An externality occurs when the production or consumption of a product has an effect on a third party. Although the externality that is generated can be positive, the externalities of consumption generated by smoking are all negative, and this is one of the biggest examples of a negative externality of consumption.

When consuming a product, if negative externalities are produced, it will mean that the marginal social benefits are less than the marginal private benefits. The consumers are will not think about the negative effects that the consumption will have on third parties, they will only think about the benefits/costs to them. In the case of smoking, the smokers will not think about the effect of passive smoking on children which can cause asthma, but of the benefits to themselves. This means consumers will maximise their utility and consume at the quantity of Q1, where the marginal social costs equal the marginal private benefits, rather than the socially desirable level of Q*, where the marginal social benefits equal the marginal social costs. This results in a welfare loss to society, as shown by the blue, shaded area.

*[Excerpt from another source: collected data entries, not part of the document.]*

Relaxed structures from a DFT study of AlMe2(OiPr) adsorbed on AlN(0001), with NH2 on three in four of the top Al atoms and NH3 on the rest

They can include metastable forms and reference structures, such as a clean host or a free molecule. Learned potentials proposed many of the starting structures, and made any amorphous part.

A slab (Al49C5H49N60O), relaxed in r2SCAN+rVV10 with the first 57 atoms held:
164
Lattice="10.7517 0 0 -5.3759 9.3113 0 0 0 36" pbc="T T F"
H 1.787 0.009 5
H -0.886 1.552 5
H 1.786 3.095 5
H 7.163 3.113 5
H 4.49 4.656 5
H 1.787 6.216 5
H 7.163 6.199 5
H -0.885 7.759 5
H 1.787 9.303 5
N 7.169 0.002 6.022
N 4.48 1.552 6.023
N 9.854 1.552 6.022
N 1.793 3.106 6.022
N 7.169 3.103 6.022
N -0.896 4.656 6.023
N 4.478 4.656 6.022
N -3.583 6.209 6.023
N 1.793 6.206 6.022
N -0.897 7.76 6.023
N 4.48 7.759 6.023
N -3.583 9.31 6.023
Al 3.621 0.063 6.587
Al 0.896 1.552 6.617
Al 6.199 1.552 6.587
Al 3.62 3.041 6.587
Al -1.755 3.167 6.587
Al 0.823 4.656 6.587
Al 6.272 4.656 6.617
Al -1.755 6.144 6.587
Al 3.62 6.271 6.587
Al 0.896 7.76 6.617
Al 6.199 7.759 6.587
Al 3.621 9.248 6.587
N 3.584 0 8.482
N 8.96 0 8.482
N 0.896 1.552 8.482
N 6.272 1.552 8.482
N -1.792 3.104 8.482
N 3.584 3.104 8.482
N 0.896 4.656 8.482
N 6.272 4.656 8.482
N -1.792 6.207 8.482
N 3.584 6.207 8.482
N -4.48 7.759 8.482
N 0.896 7.759 8.482
Al 1.792 0 9.07
Al 7.168 0 9.07
Al -0.896 1.552 9.07
Al 4.48 1.552 9.07
Al 1.792 3.104 9.07
Al 7.168 3.104 9.07
Al -0.896 4.656 9.07
Al 4.48 4.656 9.07
Al -3.584 6.207 9.07
Al 1.792 6.207 9.07
Al -0.896 7.759 9.07
Al 4.48 7.759 9.07
N 1.792 0.004 10.948
N 7.164 -0.001 10.949
N 4.483 4.651 10.949
N 1.793 6.212 10.948
N 7.161 6.205 10.948
N -0.89 7.76 10.95
N -0.889 1.55 10.952
N 4.48 1.551 10.959
N 1.786 3.101 10.951
N 7.169 3.108 10.95
N -0.896 4.656 10.954
N 4.48 7.758 10.959
Al 8.954 0.004 11.562
Al 0.9 1.55 11.584
Al 6.278 1.555 11.568
Al 3.577 3.106 11.566
Al 8.96 3.099 11.564
Al 0.901 4.66 11.564
Al 6.27 4.653 11.58
Al -1.797 6.211 11.553
Al 3.584 6.197 11.562
Al -4.474 7.764 11.561
Al 0.9 7.76 11.581
Al -1.794 9.306 11.559
N 8.95 -0.001 13.442
N -1.782 3.097 13.446
N 3.566 3.098 13.447
N 0.898 4.671 13.443
N -1.804 6.212 13.426
N 3.594 6.191 13.444
N -4.471 7.774 13.447
N -1.796 9.302 13.446
N 0.907 1.541 13.467
N 6.274 1.562 13.451
N 6.27 4.654 13.456
N 0.904 7.761 13.458
Al 4.471 1.546 13.981
Al -0.898 4.664 13.979
Al 4.477 7.758 13.964
Al 1.812 0.005 14.078
Al 7.16 0.006 14.09
Al 9.858 1.54 14.074
Al 1.77 3.11 14.084
Al 7.178 3.113 14.088
Al 4.484 4.633 14.081
Al 1.804 6.217 14.08
Al 7.163 6.205 14.059
Al -0.89 7.747 14.061
N 7.045 0.052 15.934
N 9.943 1.394 15.906
N 4.565 1.561 15.896
N 1.572 3.189 15.904
N 7.352 3.197 15.925
N 4.522 4.434 15.917
N -0.943 4.76 15.906
N 7.017 6.215 15.916
N 1.928 6.341 15.926
N -0.82 7.633 15.897
N 4.438 7.677 15.898
N -3.71 9.19 16.016
H 0.742 0.369 16.06
H 4.826 2.534 16.122
H -3.963 8.194 16.05
H 5.338 0.933 16.166
H -1.853 4.4 16.218
H 6.98 5.244 16.219
H -0.839 5.764 16.172
H 5.22 7.085 16.223
H 3.523 7.262 16.153
H -0.048 8.193 16.25
H 8.082 2.642 16.349
H 1.694 4.118 16.285
H -0.191 4.183 16.292
H 4.518 8.598 16.324
H 7.268 0.9 16.433
H -0.241 2.066 16.41
H 3.68 4.097 16.367
H 2.515 5.692 16.431
H -1.615 7.931 16.445
H 9.178 1.076 16.48
H 3.767 1.374 16.513
H 6.562 3.259 16.55
H 5.007 5.06 16.544
H 1.095 6.525 16.471
H -2.973 6.601 16.46
H 1.955 8.558 16.475
H 1.945 2.548 16.601
Al 1.974 0.006 17.987
O 2.744 1.591 18.061
H 5.037 2.96 18.478
H 10.275 0.783 18.581
H 2.86 4.219 18.619
H -2.494 6.887 18.572
H -1.152 8.026 18.574
H 5.025 8.338 18.703
C -2.223 7.929 18.772
C -5.18 9.276 18.856
H 5.153 1.307 19.118
C 3.184 2.189 19.267
C 4.704 2.289 19.276
H 1.446 3.465 19.377
C 2.532 3.554 19.424
H 0.34 0.039 19.941
H -2.346 8.052 19.857
H 2.878 1.563 20.122
H 5.067 2.688 20.226
H 2.804 4.018 20.375

A slab (Al49C5H49N60O), relaxed in r2SCAN+rVV10 with the first 57 atoms held:
164
Lattice="10.7517 0 0 -5.3759 9.3113 0 0 0 36" pbc="T T F"
H 1.787 0.009 5
H -0.886 1.552 5
H 1.786 3.095 5
H 7.163 3.113 5
H 4.49 4.656 5
H 1.787 6.216 5
H 7.163 6.199 5
H -0.885 7.759 5
H 1.787 9.303 5
N 7.169 0.002 6.022
N 4.48 1.552 6.023
N 9.854 1.552 6.022
N 1.793 3.106 6.022
N 7.169 3.103 6.022
N -0.896 4.656 6.023
N 4.478 4.656 6.022
N -3.583 6.209 6.023
N 1.793 6.206 6.022
N -0.897 7.76 6.023
N 4.48 7.759 6.023
N -3.583 9.31 6.023
Al 3.621 0.063 6.587
Al 0.896 1.552 6.617
Al 6.199 1.552 6.587
Al 3.62 3.041 6.587
Al -1.755 3.167 6.587
Al 0.823 4.656 6.587
Al 6.272 4.656 6.617
Al -1.755 6.144 6.587
Al 3.62 6.271 6.587
Al 0.896 7.76 6.617
Al 6.199 7.759 6.587
Al 3.621 9.248 6.587
N 3.584 0 8.482
N 8.96 0 8.482
N 0.896 1.552 8.482
N 6.272 1.552 8.482
N -1.792 3.104 8.482
N 3.584 3.104 8.482
N 0.896 4.656 8.482
N 6.272 4.656 8.482
N -1.792 6.207 8.482
N 3.584 6.207 8.482
N -4.48 7.759 8.482
N 0.896 7.759 8.482
Al 1.792 0 9.07
Al 7.168 0 9.07
Al -0.896 1.552 9.07
Al 4.48 1.552 9.07
Al 1.792 3.104 9.07
Al 7.168 3.104 9.07
Al -0.896 4.656 9.07
Al 4.48 4.656 9.07
Al -3.584 6.207 9.07
Al 1.792 6.207 9.07
Al -0.896 7.759 9.07
Al 4.48 7.759 9.07
N 1.79 0.006 10.948
N -0.891 1.553 10.95
N 1.792 6.212 10.95
N 7.162 6.203 10.945
N -0.89 7.758 10.945
N 7.162 -0.001 10.952
N 4.482 1.552 10.96
N 1.79 3.101 10.95
N 7.166 3.107 10.951
N -0.895 4.653 10.959
N 4.483 4.653 10.955
N 4.478 7.76 10.953
Al 8.955 0.006 11.56
Al 0.896 1.554 11.586
Al 6.277 1.555 11.573
Al 3.579 3.104 11.568
Al 8.956 3.097 11.563
Al 0.905 4.657 11.563
Al 6.273 4.654 11.579
Al -1.798 6.213 11.551
Al 3.583 6.205 11.563
Al -4.476 7.762 11.555
Al 0.896 7.758 11.584
Al -1.793 9.304 11.558
N 8.953 0.005 13.434
N 8.952 3.099 13.45
N 0.903 4.662 13.445
N -1.805 6.211 13.424
N 3.591 6.206 13.447
N -4.475 7.761 13.43
N -1.79 9.298 13.434
N 0.897 1.555 13.464
N 6.279 1.568 13.465
N 3.575 3.098 13.455
N 6.274 4.651 13.462
N 0.896 7.755 13.461
Al 4.473 1.541 13.99
Al -0.9 4.66 13.953
Al 4.483 7.77 13.976
Al 1.794 0 14.066
Al 7.168 0 14.085
Al 9.853 1.541 14.095
Al 1.779 3.106 14.095
Al 7.183 3.118 14.084
Al 4.477 4.649 14.061
Al 1.801 6.213 14.085
Al 7.162 6.209 14.062
Al -0.896 7.745 14.07
N 1.873 0.053 15.925
N 4.412 1.365 15.923
N 9.918 1.44 15.922
N 1.66 3.136 15.939
N 4.516 4.491 15.896
N -0.896 4.7 15.87
N 7.064 6.207 15.915
N 1.935 6.277 15.928
N -0.874 7.583 15.925
N 4.545 7.828 15.91
N 1.653 9.244 15.914
N 7.016 3.04 16.024
H 6.848 2.033 16.104
H 6.055 3.456 16.055
H 5.211 0.768 16.201
H 3.508 0.882 16.152
H -0.083 4.175 16.208
H -0.849 5.703 16.159
H 5.384 7.318 16.229
H 1.785 8.269 16.184
H 4.606 8.832 16.174
H 1.039 0.518 16.28
H -0.154 2.084 16.315
H 3.723 4.044 16.336
H -1.72 4.288 16.299
H 6.853 5.313 16.335
H 3.691 7.424 16.301
H -0.06 8.055 16.309
H 4.466 2.239 16.438
H 2.659 5.713 16.351
H -2.863 6.523 16.411
H -1.651 8.006 16.417
H -3.526 8.452 16.367
H 1.915 2.341 16.51
H 1.847 3.985 16.451
H 4.885 5.181 16.535
H 1.14 6.316 16.55
H 7.504 0.455 16.648
H 9.134 1.436 16.564
Al 7.353 3.167 18.015
O 7.958 1.526 18.182
H -2.276 5.55 18.401
H 4.782 2.75 18.524
H -1.05 4.289 18.528
H 2.863 8.203 18.554
H 10.315 0.361 18.675
C -2.109 4.509 18.693
H 5.197 4.442 18.786
C 5.581 3.419 18.862
H 1.34 8.778 19.251
C 8.346 0.88 19.378
C 2.424 8.771 19.381
C 9.862 0.896 19.515
H -0.516 1.922 19.506
H -2.255 4.484 19.781
H 5.69 3.226 19.937
H 7.914 1.413 20.242
H 2.663 8.255 20.313
H 10.182 0.418 20.443

A slab (Al49C5H49N60O), relaxed in r2SCAN+rVV10 with the first 57 atoms held:
164
Lattice="10.7517 0 0 -5.3759 9.3113 0 0 0 36" pbc="T T F"
H 1.787 0.009 5
H -0.886 1.552 5
H 1.786 3.095 5
H 7.163 3.113 5
H 4.49 4.656 5
H 1.787 6.216 5
H 7.163 6.199 5
H -0.885 7.759 5
H 1.787 9.303 5
N 7.169 0.002 6.022
N 4.48 1.552 6.023
N 9.854 1.552 6.022
N 1.793 3.106 6.022
N 7.169 3.103 6.022
N -0.896 4.656 6.023
N 4.478 4.656 6.022
N -3.583 6.209 6.023
N 1.793 6.206 6.022
N -0.897 7.76 6.023
N 4.48 7.759 6.023
N -3.583 9.31 6.023
Al 3.621 0.063 6.587
Al 0.896 1.552 6.617
Al 6.199 1.552 6.587
Al 3.62 3.041 6.587
Al -1.755 3.167 6.587
Al 0.823 4.656 6.587
Al 6.272 4.656 6.617
Al -1.755 6.144 6.587
Al 3.62 6.271 6.587
Al 0.896 7.76 6.617
Al 6.199 7.759 6.587
Al 3.621 9.248 6.587
N 3.584 0 8.482
N 8.96 0 8.482
N 0.896 1.552 8.482
N 6.272 1.552 8.482
N -1.792 3.104 8.482
N 3.584 3.104 8.482
N 0.896 4.656 8.482
N 6.272 4.656 8.482
N -1.792 6.207 8.482
N 3.584 6.207 8.482
N -4.48 7.759 8.482
N 0.896 7.759 8.482
Al 1.792 0 9.07
Al 7.168 0 9.07
Al -0.896 1.552 9.07
Al 4.48 1.552 9.07
Al 1.792 3.104 9.07
Al 7.168 3.104 9.07
Al -0.896 4.656 9.07
Al 4.48 4.656 9.07
Al -3.584 6.207 9.07
Al 1.792 6.207 9.07
Al -0.896 7.759 9.07
Al 4.48 7.759 9.07
N 1.791 0.006 10.946
N 7.164 6.202 10.945
N -0.889 7.757 10.946
N -0.891 1.554 10.95
N 4.482 1.552 10.959
N 1.791 3.102 10.951
N 7.165 3.106 10.951
N -0.895 4.652 10.959
N 4.483 4.654 10.954
N 1.791 6.212 10.951
N 4.479 7.76 10.952
N 1.786 9.31 10.951
Al 8.955 0.005 11.558
Al 0.898 1.554 11.584
Al 6.277 1.554 11.573
Al 3.579 3.104 11.568
Al 8.955 3.097 11.564
Al 0.904 4.657 11.567
Al 6.273 4.654 11.579
Al -1.796 6.212 11.553
Al 3.582 6.205 11.562
Al -4.475 7.761 11.552
Al 0.897 7.759 11.586
Al -1.792 9.303 11.558
N 8.953 0.004 13.43
N -1.801 6.208 13.428
N 3.589 6.207 13.445
N -4.474 7.76 13.426
N -1.788 9.295 13.433
N 0.901 1.555 13.46
N 6.278 1.564 13.464
N 3.577 3.099 13.455
N 8.949 3.098 13.452
N 0.9 4.662 13.453
N 6.274 4.651 13.461
N 0.898 7.758 13.465
Al 4.472 1.541 13.989
Al -0.902 4.655 13.965
Al 4.484 7.77 13.972
Al 7.173 0.001 14.09
Al 9.855 1.539 14.086
Al 1.781 3.105 14.095
Al 7.177 3.115 14.084
Al 4.477 4.653 14.06
Al 1.801 6.215 14.089
Al 7.163 6.209 14.06
Al -0.893 7.744 14.072
Al -3.581 9.31 14.063
N 1.881 0.046 15.921
N -0.8 1.441 15.906
N 4.398 1.362 15.919
N 1.672 3.145 15.94
N 4.514 4.505 15.898
N -0.92 4.677 15.893
N 7.064 6.205 15.909
N 1.93 6.287 15.931
N -0.86 7.58 15.927
N 4.549 7.836 15.903
N 1.68 9.273 15.93
N 6.977 3.028 16.019
H 6.018 3.452 16.028
H 3.496 0.867 16.139
H 6.804 2.02 16.083
H 5.198 0.773 16.208
H -0.113 4.146 16.239
H -0.87 5.679 16.181
H 5.386 7.324 16.223
H 1.794 8.3 16.215
H 4.616 8.844 16.159
H 1.052 0.513 16.282
H -0.083 2.072 16.254
H 3.718 4.058 16.332
H -1.758 4.263 16.295
H 6.86 5.311 16.332
H 3.695 7.441 16.3
H -0.051 8.053 16.317
H 1.833 4.01 16.434
H 2.652 5.731 16.367
H -2.879 6.532 16.423
H -1.639 7.992 16.425
H -3.518 8.445 16.362
H 4.438 2.225 16.452
H 1.945 2.369 16.528
H 4.878 5.204 16.529
H 1.128 6.332 16.544
H 7.604 0.48 16.612
H 9.196 1.505 16.583
Al 7.216 3.132 18.022
O 8.187 1.678 18.172
H -1.679 5.042 18.409
H 4.968 1.898 18.624
H 4.683 3.641 18.594
H 3.624 8.477 18.553
H -0.026 1.021 18.705
C -2.68 4.763 18.746
H 7.443 5.656 18.673
C 5.426 2.871 18.833
H 2.005 8.721 19.233
C 8.681 1.128 19.376
C 3.065 8.937 19.374
C -0.593 1.462 19.53
H -0.445 2.544 19.509
H -2.585 4.561 19.822
H 5.544 2.91 19.923
H 8.136 1.56 20.232
H 3.395 8.479 20.309
H -0.193 1.077 20.471

A slab (Al49C5H49N60O), relaxed in r2SCAN+rVV10 with the first 57 atoms held:
164
Lattice="10.7517 0 0 -5.3759 9.3113 0 0 0 36" pbc="T T F"
H 1.787 0.009 5
H -0.886 1.552 5
H 1.786 3.095 5
H 7.163 3.113 5
H 4.49 4.656 5
H 1.787 6.216 5
H 7.163 6.199 5
H -0.885 7.759 5
H 1.787 9.303 5
N 7.169 0.002 6.022
N 4.48 1.552 6.023
N 9.854 1.552 6.022
N 1.793 3.106 6.022
N 7.169 3.103 6.022
N -0.896 4.656 6.023
N 4.478 4.656 6.022
N -3.583 6.209 6.023
N 1.793 6.206 6.022
N -0.897 7.76 6.023
N 4.48 7.759 6.023
N -3.583 9.31 6.023
Al 3.621 0.063 6.587
Al 0.896 1.552 6.617
Al 6.199 1.552 6.587
Al 3.62 3.041 6.587
Al -1.755 3.167 6.587
Al 0.823 4.656 6.587
Al 6.272 4.656 6.617
Al -1.755 6.144 6.587
Al 3.62 6.271 6.587
Al 0.896 7.76 6.617
Al 6.199 7.759 6.587
Al 3.621 9.248 6.587
N 3.584 0 8.482
N 8.96 0 8.482
N 0.896 1.552 8.482
N 6.272 1.552 8.482
N -1.792 3.104 8.482
N 3.584 3.104 8.482
N 0.896 4.656 8.482
N 6.272 4.656 8.482
N -1.792 6.207 8.482
N 3.584 6.207 8.482
N -4.48 7.759 8.482
N 0.896 7.759 8.482
Al 1.792 0 9.07
Al 7.168 0 9.07
Al -0.896 1.552 9.07
Al 4.48 1.552 9.07
Al 1.792 3.104 9.07
Al 7.168 3.104 9.07
Al -0.896 4.656 9.07
Al 4.48 4.656 9.07
Al -3.584 6.207 9.07
Al 1.792 6.207 9.07
Al -0.896 7.759 9.07
Al 4.48 7.759 9.07
N 1.788 0.005 10.944
N 4.487 4.655 10.948
N 1.793 6.207 10.95
N 1.791 9.309 10.945
N -0.895 1.553 10.955
N 4.48 1.557 10.951
N 1.784 3.104 10.952
N 7.174 3.11 10.955
N -0.895 4.653 10.957
N 7.167 6.2 10.951
N -0.894 7.754 10.953
N 4.48 7.759 10.956
Al 3.579 0.002 11.539
Al 8.958 0.004 11.567
Al 0.893 1.553 11.58
Al 6.28 1.556 11.554
Al -1.786 3.104 11.59
Al 3.576 3.113 11.556
Al 0.893 4.659 11.58
Al 6.272 4.653 11.59
Al -1.796 6.196 11.565
Al 3.585 6.2 11.563
Al -4.473 7.757 11.557
Al 0.904 7.757 11.562
N 3.585 0.001 13.416
N 6.274 1.555 13.43
N 3.568 3.108 13.434
N 3.592 6.198 13.443
N -4.468 7.759 13.433
N 0.897 7.759 13.437
N 0.898 1.547 13.457
N -1.774 3.107 13.479
N 0.893 4.673 13.467
N 6.27 4.652 13.47
N -1.795 6.204 13.457
N 3.574 9.306 13.45
Al 4.479 1.562 13.949
Al -0.896 7.755 13.961
Al 4.487 7.753 13.979
Al 1.793 0 14.055
Al 7.156 0.004 14.07
Al 9.863 1.536 14.101
Al 1.775 3.107 14.074
Al 7.177 3.099 14.086
Al 4.479 4.643 14.083
Al -0.888 4.677 14.093
Al 1.805 6.224 14.074
Al 7.161 6.206 14.094
N 1.901 0.033 15.922
N 6.956 0.024 15.914
N 9.869 1.299 15.937
N 4.425 1.607 15.888
N 1.627 3.113 15.9
N 7.188 3.122 15.916
N 4.477 4.475 15.927
N 7.038 6.201 15.942
N 1.908 6.402 15.907
N 4.569 7.724 15.907
N -0.902 7.962 15.864
H -0.264 3.753 16.042
N -0.927 4.546 16.021
H -1.866 4.113 16.062
H -0.017 8.476 16.077
H -1.674 8.593 16.102
H 3.543 1.19 16.221
H 4.489 2.604 16.157
H 7.031 5.227 16.241
H 5.398 7.157 16.185
H 4.681 8.702 16.216
H 1.095 0.549 16.27
H 5.219 1.105 16.287
H 3.699 7.334 16.279
H 7.122 0.899 16.393
H 8.991 1.056 16.374
H 6.362 3.395 16.43
H 1.627 3.96 16.449
H 3.599 4.256 16.38
H 2.511 5.735 16.368
H -3.586 8.432 16.354
H 1.972 8.559 16.435
H -0.394 1.943 16.542
H 1.872 2.346 16.507
H 7.842 2.681 16.542
H 5.001 5.114 16.512
H 1.067 6.444 16.468
H -2.998 6.602 16.54
H -0.998 7.216 16.578
Al -0.846 4.856 17.976
O -1.428 6.518 18.075
H 1.773 5.294 18.396
H -1.523 9.207 18.425
H 8.866 2.525 18.622
H 7.604 3.758 18.625
H 1.326 3.623 18.745
C 8.662 3.581 18.844
C 0.964 4.657 18.766
H -3.612 7.857 18.843
H 0.068 8.543 18.862
C -0.979 8.615 19.168
C -1.6 7.231 19.288
C -3.08 7.309 19.627
H -3.508 6.307 19.695
H 0.862 4.903 19.831
H -1.981 3.671 19.932
H -1.083 6.696 20.101
H -1.024 9.149 20.119
H -3.243 7.824 20.576

The free adsorbate (AlC5H13O), relaxed in r2SCAN+rVV10:
20
AlC5H13O
Al -0.88 -1.147 -0.232
C 0.154 -2.448 0.787
H 0.228 -2.165 1.841
H 1.182 -2.519 0.419
H -0.276 -3.451 0.749
C -2.515 -1.531 -1.204
H -2.352 -2.287 -1.978
H -2.923 -0.643 -1.689
H -3.289 -1.935 -0.545
C 0.356 2.277 1.101
C 0.808 1.078 0.287
C 1.773 1.476 -0.817
O -0.328 0.458 -0.289
H 1.207 2.779 1.566
H -0.336 1.969 1.887
H -0.159 2.99 0.453
H 1.319 0.369 0.959
H 2.091 0.6 -1.385
H 1.282 2.169 -1.504
H 2.66 1.961 -0.406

The article outlines how after the government intervened, the effect of the negative externality of smoking decreased by 12% in the first year. Government intervention is defined as actions on the part of the government that affect activity. The government can intervene in many ways, all of which have advantages and disadvantages.


The government could ban smoking altogether. The effects of this can be shown on a diagram.

In the diagram, the ban on smoking has shifted the Marginal Private Benefit Curve to the left, meaning it is closer to, or meets, the socially desirable level of Q*. This would obviously reduce the negative externalities generated by smoking, and the effects of those negative externalities, including the reduction of cases of serious asthma in children.

Although this is likely to stop many people smoking, it has very many disadvantages. Firstly, it would have a huge effect on the tobacco industry, and the revenue made by the government from selling cigarettes, and due to the inelastic demand for cigarettes, it is likely to make people very angry, meaning the government will lose many voters. It could also result in a black market for cigarettes, where they are sold illegally for higher prices. Due to this it is not in the government’s best interests to completely ban smoking; however some governments do compromise by placing partial bans on cigarettes, as is described in the article. This partial ban has been shown in the article to have had a positive effect, reducing the cases of serious asthma in children, and even decreasing smoking in areas in which smoking was not banned, for example in the home.